| PROBLEMS AND TASKS |
(1) Which five arguments does the page on createDefaultSplitSetting describe under "Arguments"?
(2) Do these statements agree with the createDefaultSplitSetting page? Reply yes or no to each and quote the words that decide it. (a) With 'time', the newer data go into the training set. (b) The number of folds used in cross validation must be an integer above 1. (c) With 'subject', the data points of one subject may be divided between the test data and the train data.

| EXTRACTED TEXT |
--- --- ---

Create the settings for defining how the plpData are split into test/validation/train sets using default splitting functions (either random stratified by outcome, time or subject splitting)

Usage

createDefaultSplitSetting(
  testFraction = 0.25,
  trainFraction = 0.75,
  splitSeed = sample(1e+05, 1),
  nfold = 3,
  type = "stratified"
)

Arguments

testFraction

(numeric) A real number between 0 and 1 indicating the test set fraction of the data

trainFraction

(numeric) A real number between 0 and 1 indicating the train set fraction of the data. If not set train is equal to 1 - test

splitSeed

(numeric) A seed to use when splitting the data for reproducibility (if not set a random number will be generated)

nfold

(numeric) An integer > 1 specifying the number of folds used in cross validation

type

(character) Choice of:

'stratified' Each data point is randomly assigned into the test or a train fold set but this is done stratified such that the outcome rate is consistent in each partition
'time' Older data are assigned into the training set and newer data are assigned into the test set
'subject' Data are partitioned by subject, if a subject is in the data more than once, all the data points for the subject are assigned either into the test data or into the train data (not both).

Value

An object of class splitSettings

Details

Returns an object of class splitSettings that specifies the splitting function that will be called and the settings

Examples

createDefaultSplitSetting(testFraction=0.25, trainFraction=0.75, nfold=3,
                          splitSeed=42)
#> $test
#> [1] 0.25
#> 
#> $train
#> [1] 0.75
#> 
#> $seed
#> [1] 42
#> 
#> $nfold
#> [1] 3
#> 
#> attr(,"fun")
#> [1] "randomSplitter"
#> attr(,"class")
#> [1] "splitSettings"

--- --- ---

| RAW DATA |
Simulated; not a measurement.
{"material": "amorphous SiO₂/largely crystalline HfO₂ with an oxide layer of 50% Bi and 50% Ca", "family": "dipole layers between amorphous silica and largely crystalline hafnia", "design": {"dopant": "Ca", "codopant": "Bi", "share": 50}, "added_cations_1e14_per_cm2": {"Bi": 3.63, "Ca": 3.63}, "method": "Learned potentials made this structure. NEP89 quenched the two films, and PET-MAD relaxed them, and then, with every mass set to 25 u, melted the middle of the stack at 5000 K, held it at 3200 K for 4.5 ps, cooled it to 1400 K in 9 ps and then to 100 K, and relaxed it. r²SCAN at 500 eV (PAW, Γ point, dipole correction) then relaxed it for up to 12 steps, towards 0.12 eV/Å. Atoms tagged 0 stayed where the potentials put them, and those tagged 2 moved as one body. The undoped stacks' and crystalline oxides' values were calculated beforehand in the DFT code, with the same PAW files. A threshold shift is the vacuum step of a blank, which is the same stack with a layer of HfO₂, less this stack's.", "check_against_measurements": "This method missed its check: for six elements, differences between mean shifts were 0.32 V off, where 0.25 was allowed and predicting no change gives 0.44. That supports a large change's direction, and not its size. The other quantities are unchecked. No measured shift was compared for Bi. No measured shift was compared for Ca.", "limits": "There is no silicon channel, gate metal or fixed charge, and the layer was put at the interface by hand. The potentials have no explicit long-range electrostatics. PET-MAD's energies favour large dipoles more than r²SCAN's do, so it probably exaggerates differences between layers. The slab's free faces can set its gap. The melt's height is fixed by an assumed volume for each oxide, which the added thickness mostly repeats.", "note": "This is one small glass. Its step scatters from glass to glass by 0.6 to 1.2 V, depending on the layer, so only the mean of many is a prediction. A state's shares are as the DFT code divides it among the atoms, and another division would give other shares.", "zero_of_the_shifts": "The blank only adds HfO₂ to HfO₂, which should shift nothing, yet its vacuum step lies 0.26 ± 0.05 V from that of the stack with no layer, for an unknown cause. So the zero of these shifts is unsure by about that much, and those from the blank were mostly more negative than the measured ones.", "threshold_shift_of_all_cells_V": {"mean": -0.897, "standard_error": 0.081, "cells": 127, "mean_from_the_stack_with_no_layer": -0.626}, "r2SCAN": {"vacuum_step_hafnia_less_silica_eV": -0.777, "slab_gap_eV": 3.96, "highest_filled_state_shares": {"Si": 0.01, "O": 0.8, "Hf": 0.02, "Bi": 0.17, "Ca": 0.01}, "lowest_empty_state_shares": {"Si": 0.03, "O": 0.49, "Hf": 0.06, "Bi": 0.39, "Ca": 0.03}, "threshold_shift_V": -0.619, "largest_force_left_eV_per_angstrom": 0.084, "dopants": {"Bi": {"effective_coordination_number": 3.99, "oxygen_bond_angstrom": 2.208, "share_of_its_oxygens_on_Si": 0.43, "share_of_its_oxygens_on_Hf": 0.57}, "Ca": {"effective_coordination_number": 4.39, "oxygen_bond_angstrom": 2.294, "share_of_its_oxygens_on_Si": 0.53, "share_of_its_oxygens_on_Hf": 0.47}}, "Si_O_Si_bridges": 42, "oxygens_on_one_Si": 12, "O_O_bonds": 0}, "structure_from_the_learned_potentials": {"cell_angstrom": [10.5, 10.5, 29.0], "elements": "Si O O Si O O O O O O O O O O Si O O O O Si O Si O Si O O O Si O O Si O Si Si O O O O O Si O O Si Si Si Si Si O O O O O O Si Si O O O Si Si Si Si O O O O O O Si Si O O O O Hf O O Hf Hf O O Hf O O O O O Hf Hf O O Hf Hf O O Hf O O O O O Hf O O O Hf Hf Hf O O Hf O O O Hf O O O O O O O O Hf O Hf Hf Hf Hf O O O O O O O O Hf Hf Hf Hf O O O O Bi O O Ca O Bi O O Ca Bi Ca Bi Ca O O O O", "tags": "100111110011010010000000101011011001100100010100000110010011110011111001221221222221111112221121211121212221121212221122112211212111221212221111111111111111111111", "positions_angstrom": [[5.679, 5.17, 9.835], [6.033, 1.217, 6.254], [3.886, 8.082, 8.57], [3.594, 3.246, 10.907], [8.995, 3.303, 9.247], [0.862, 6.141, 11.757], [10.231, 1.042, 9.454], [7.097, 5.382, 10.504], [4.447, 2.524, 7.98], [1.002, 2.716, 5.217], [4.088, 3.365, 16.255], [8.481, 5.982, 14.416], [8.086, 0.843, 7.94], [1.661, 7.775, 9.801], [3.244, 1.565, 8.51], [6.092, 9.52, 7.786], [3.148, 7.414, 12.15], [9.304, 9.105, 7.989], [6.905, 5.936, 5.982], [1.547, 9.244, 5.821], [5.449, 5.414, 8.233], [9.769, 4.477, 8.45], [0.288, 3.91, 7.35], [2.596, 6.413, 5.944], [6.834, 10.482, 12.036], [10.462, 9.365, 5.542], [8.577, 9.824, 10.313], [6.982, 0.121, 6.956], [4.603, 6.25, 10.434], [3.67, 2.627, 12.397], [2.14, 1.703, 5.832], [2.515, 4.436, 10.72], [4.605, 6.761, 11.944], [4.805, 9.402, 8.757], [7.857, 9.764, 5.888], [8.474, 6.485, 19.694], [1.135, 8.93, 12.016], [8.753, 5.523, 7.76], [1.642, 5.239, 5.346], [5.472, 10.062, 14.717], [5.622, 3.816, 6.081], [9.032, 7.354, 5.925], [8.516, 5.862, 6.196], [8.408, 0.116, 11.738], [4.952, 2.414, 6.43], [9.698, 2.353, 10.345], [9.152, 8.893, 6.353], [4.192, 6.049, 5.924], [2.104, 0.169, 5.28], [2.278, 7.878, 5.239], [9.487, 4.816, 5.334], [2.958, 1.924, 10.066], [0.259, 3.298, 11.177], [5.515, 5.344, 6.597], [2.284, 7.912, 8.321], [4.954, 9.722, 10.392], [2.138, 6.531, 7.499], [2.01, 1.713, 7.468], [9.1, 10.45, 8.901], [1.678, 7.547, 11.422], [0.946, 4.778, 10.838], [9.419, 5.411, 15.594], [3.814, 0.082, 8.348], [1.738, 9.137, 7.424], [0.2, 5.266, 9.503], [8.714, 1.703, 11.455], [5.009, 3.717, 10.32], [4.596, 10.11, 13.146], [5.557, 9.548, 11.909], [0.465, 4.179, 5.759], [3.65, 2.209, 5.482], [5.786, 7.947, 12.032], [7.245, 10.11, 23.716], [1.997, 3.099, 23.734], [7.256, 8.251, 19.616], [1.997, 10.104, 23.722], [4.44, 6.596, 23.783], [2.216, 8.457, 19.667], [5.87, 3.099, 22.242], [9.684, 3.103, 23.78], [7.244, 3.106, 23.71], [0.624, 10.104, 22.25], [9.686, 6.606, 23.774], [9.171, 3.863, 16.092], [0.894, 10.077, 20.113], [0.823, 8.309, 18.118], [8.999, 6.363, 16.889], [2.116, 4.688, 16.106], [7.194, 4.794, 19.641], [1.997, 6.606, 23.732], [4.441, 3.094, 23.778], [0.626, 3.105, 22.259], [2.058, 4.872, 19.635], [8.86, 1.329, 17.315], [10.01, 4.854, 21.964], [4.718, 10.134, 18.226], [2.033, 8.352, 21.77], [6.184, 9.961, 19.921], [3.587, 8.351, 18.11], [3.321, 6.582, 19.987], [7.281, 8.353, 21.765], [4.775, 3.017, 18.105], [10.008, 8.355, 21.958], [1.264, 2.937, 16.405], [2.036, 4.856, 21.777], [8.539, 8.354, 23.347], [3.289, 1.346, 23.355], [10.272, 10.108, 17.635], [0.826, 6.626, 20.15], [7.283, 4.862, 21.761], [2.098, 1.372, 19.651], [4.44, 10.096, 23.78], [8.602, 3.544, 19.05], [9.686, 10.104, 23.773], [8.536, 1.354, 23.344], [7.28, 1.355, 21.758], [8.826, 8.846, 18.522], [5.982, 6.618, 20.1], [10.009, 1.357, 21.96], [4.753, 1.347, 21.959], [3.428, 10.181, 19.833], [6.387, 0.927, 14.835], [4.758, 4.85, 21.968], [3.289, 8.346, 23.356], [3.316, 3.219, 19.474], [4.615, 6.636, 18.484], [8.536, 4.854, 23.347], [10.055, 6.806, 18.537], [5.871, 10.1, 22.248], [1.228, 10.206, 16.283], [3.292, 1.2, 17.885], [0.542, 1.342, 18.368], [2.033, 1.359, 21.77], [4.757, 8.348, 21.965], [5.822, 4.89, 18.097], [7.246, 6.605, 23.726], [0.894, 3.153, 20.132], [0.627, 6.605, 22.256], [5.876, 6.6, 22.253], [3.292, 4.847, 23.36], [10.078, 3.076, 17.771], [6.115, 8.121, 17.924], [3.118, 5.41, 17.74], [2.937, 4.751, 14.32], [6.337, 8.749, 14.599], [4.706, 3.814, 14.05], [5.855, 1.356, 17.975], [5.238, 5.697, 12.978], [7.498, 6.29, 12.48], [0.553, 4.964, 18.146], [0.379, 9.265, 14.151], [9.16, 9.734, 15.819], [9.16, 10.1, 13.046], [7.642, 7.97, 16.096], [2.592, 1.203, 15.724], [2.58, 0.415, 12.036], [8.452, 1.19, 15.17], [7.523, 1.452, 19.463], [4.434, 10.108, 15.972], [0.519, 5.664, 15.4], [1.324, 0.562, 13.778], [6.06, 3.166, 20.087]]}, "structure_after_r2SCAN": {"cell_angstrom": [10.5, 10.5, 29.0], "elements": "Si O O Si O O O O O O O O O O Si O O O O Si O Si O Si O O O Si O O Si O Si Si O O O O O Si O O Si Si Si Si Si O O O O O O Si Si O O O Si Si Si Si O O O O O O Si Si O O O O Hf O O Hf Hf O O Hf O O O O O Hf Hf O O Hf Hf O O Hf O O O O O Hf O O O Hf Hf Hf O O Hf O O O Hf O O O O O O O O Hf O Hf Hf Hf Hf O O O O O O O O Hf Hf Hf Hf O O O O Bi O O Ca O Bi O O Ca Bi Ca Bi Ca O O O O", "tags": "100111110011010010000000101011011001100100010100000110010011110011111001221221222221111112221121211121212221121212221122112211212111221212221111111111111111111111", "positions_angstrom": [[5.631, 5.145, 9.83], [6.033, 1.217, 6.254], [3.886, 8.082, 8.57], [3.536, 3.238, 10.912], [9.0, 3.285, 9.227], [0.806, 6.136, 11.756], [10.201, 0.997, 9.505], [7.073, 5.322, 10.437], [4.447, 2.524, 7.98], [1.002, 2.716, 5.217], [3.677, 3.392, 16.111], [8.091, 5.88, 14.268], [8.086, 0.843, 7.94], [1.62, 7.781, 9.78], [3.244, 1.565, 8.51], [6.092, 9.52, 7.786], [3.076, 7.46, 12.094], [9.304, 9.105, 7.989], [6.905, 5.936, 5.982], [1.547, 9.244, 5.821], [5.449, 5.414, 8.233], [9.769, 4.477, 8.45], [0.288, 3.91, 7.35], [2.596, 6.413, 5.944], [6.664, 10.608, 12.025], [10.462, 9.365, 5.542], [8.406, 9.845, 10.275], [6.982, 0.121, 6.956], [4.587, 6.257, 10.418], [3.557, 2.631, 12.402], [2.14, 1.703, 5.832], [2.474, 4.441, 10.704], [4.533, 6.806, 11.916], [4.805, 9.402, 8.757], [7.857, 9.764, 5.888], [7.953, 6.481, 19.496], [0.989, 8.901, 11.998], [8.753, 5.523, 7.76], [1.642, 5.239, 5.346], [5.119, 10.143, 14.641], [5.622, 3.816, 6.081], [9.032, 7.354, 5.925], [8.516, 5.862, 6.196], [8.24, 0.136, 11.7], [4.952, 2.414, 6.43], [9.66, 2.339, 10.354], [9.152, 8.893, 6.353], [4.192, 6.049, 5.924], [2.104, 0.169, 5.28], [2.278, 7.878, 5.239], [9.487, 4.816, 5.334], [2.913, 1.928, 10.053], [0.218, 3.291, 11.189], [5.515, 5.344, 6.597], [2.284, 7.912, 8.321], [4.918, 9.736, 10.362], [2.138, 6.531, 7.499], [2.01, 1.713, 7.468], [9.06, 10.437, 8.911], [1.594, 7.551, 11.401], [0.909, 4.771, 10.853], [9.026, 5.334, 15.444], [3.814, 0.082, 8.348], [1.738, 9.137, 7.424], [0.183, 5.262, 9.509], [8.652, 1.704, 11.448], [4.951, 3.708, 10.328], [4.354, 10.159, 13.04], [5.431, 9.603, 11.904], [0.465, 4.179, 5.759], [3.65, 2.209, 5.482], [5.701, 8.004, 12.006], [6.679, 10.128, 23.509], [1.431, 3.117, 23.526], [6.762, 8.249, 19.422], [1.431, 10.121, 23.514], [3.874, 6.614, 23.575], [1.734, 8.459, 19.47], [5.303, 3.117, 22.035], [9.118, 3.121, 23.572], [6.678, 3.124, 23.502], [0.058, 10.122, 22.043], [9.12, 6.624, 23.566], [8.758, 3.806, 15.984], [0.331, 10.067, 19.852], [0.391, 8.273, 17.894], [8.608, 6.334, 16.696], [1.755, 4.695, 15.871], [6.694, 4.81, 19.447], [1.431, 6.624, 23.525], [3.874, 3.112, 23.57], [0.06, 3.123, 22.052], [1.56, 4.911, 19.441], [8.435, 1.303, 17.25], [9.444, 4.872, 21.757], [4.255, 10.156, 18.058], [1.467, 8.369, 21.563], [5.666, 9.96, 19.712], [3.135, 8.379, 17.937], [2.823, 6.6, 19.789], [6.715, 8.371, 21.558], [4.314, 3.009, 17.983], [9.442, 8.373, 21.751], [0.866, 2.973, 16.241], [1.47, 4.874, 21.57], [7.973, 8.372, 23.14], [2.723, 1.364, 23.148], [9.884, 10.105, 17.565], [0.316, 6.652, 19.964], [6.717, 4.879, 21.554], [1.657, 1.411, 19.475], [3.874, 10.114, 23.573], [8.098, 3.554, 18.88], [9.12, 10.122, 23.566], [7.97, 1.372, 23.137], [6.714, 1.372, 21.551], [8.384, 8.816, 18.38], [5.46, 6.638, 19.907], [9.442, 1.375, 21.753], [4.187, 1.365, 21.751], [2.903, 10.192, 19.66], [5.984, 1.032, 14.788], [4.192, 4.868, 21.76], [2.723, 8.364, 23.148], [2.805, 3.255, 19.327], [4.136, 6.652, 18.282], [7.97, 4.872, 23.14], [9.56, 6.833, 18.369], [5.305, 10.118, 22.04], [0.835, 10.254, 16.18], [2.893, 1.262, 17.754], [0.172, 1.376, 18.165], [1.467, 1.376, 21.563], [4.191, 8.366, 21.757], [5.348, 4.91, 17.901], [6.68, 6.623, 23.519], [0.338, 3.187, 19.89], [0.061, 6.622, 22.048], [5.309, 6.618, 22.045], [2.726, 4.865, 23.153], [9.678, 3.103, 17.712], [5.676, 8.091, 17.72], [2.631, 5.441, 17.547], [2.706, 4.827, 14.151], [6.032, 8.869, 14.508], [4.513, 3.875, 14.034], [5.416, 1.372, 17.792], [5.134, 5.743, 12.954], [7.413, 6.347, 12.31], [0.07, 5.0, 17.983], [0.116, 9.251, 14.117], [8.805, 9.707, 15.734], [8.941, 9.99, 12.969], [7.259, 7.962, 15.961], [2.165, 1.266, 15.573], [2.341, 0.416, 11.97], [8.075, 1.181, 15.132], [7.041, 1.463, 19.284], [4.036, 10.118, 15.85], [0.116, 5.583, 15.182], [1.026, 0.564, 13.668], [5.532, 3.181, 19.875]]}, "run_times": ["melt and quench of 2 cells with the learned potential PET-MAD, 64 runs (162 atoms): 3,067 to 6,773 s each on 4 vCPUs (AMD EPYC, Intel Xeon).", "r²SCAN relaxation, 128 runs (162 atoms): 112 to 903 s each on 16 vCPUs (AMD EPYC, Intel Xeon).", "HSE06 single point, 4 runs (162 atoms): 463 to 796 s each on 16 vCPUs (AMD EPYC)."]}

--- --- ---

| RESULTS FOR THE EXERCISE |
(1)
- testFraction
- trainFraction
- splitSeed
- nfold
- type

(2)
(a) No: "Older data are assigned into the training set and newer data are assigned into the test set"
(b) Yes: "An integer > 1 specifying the number of folds used in cross validation"
(c) No: "all the data points for the subject are assigned either into the test data or into the train data (not both)"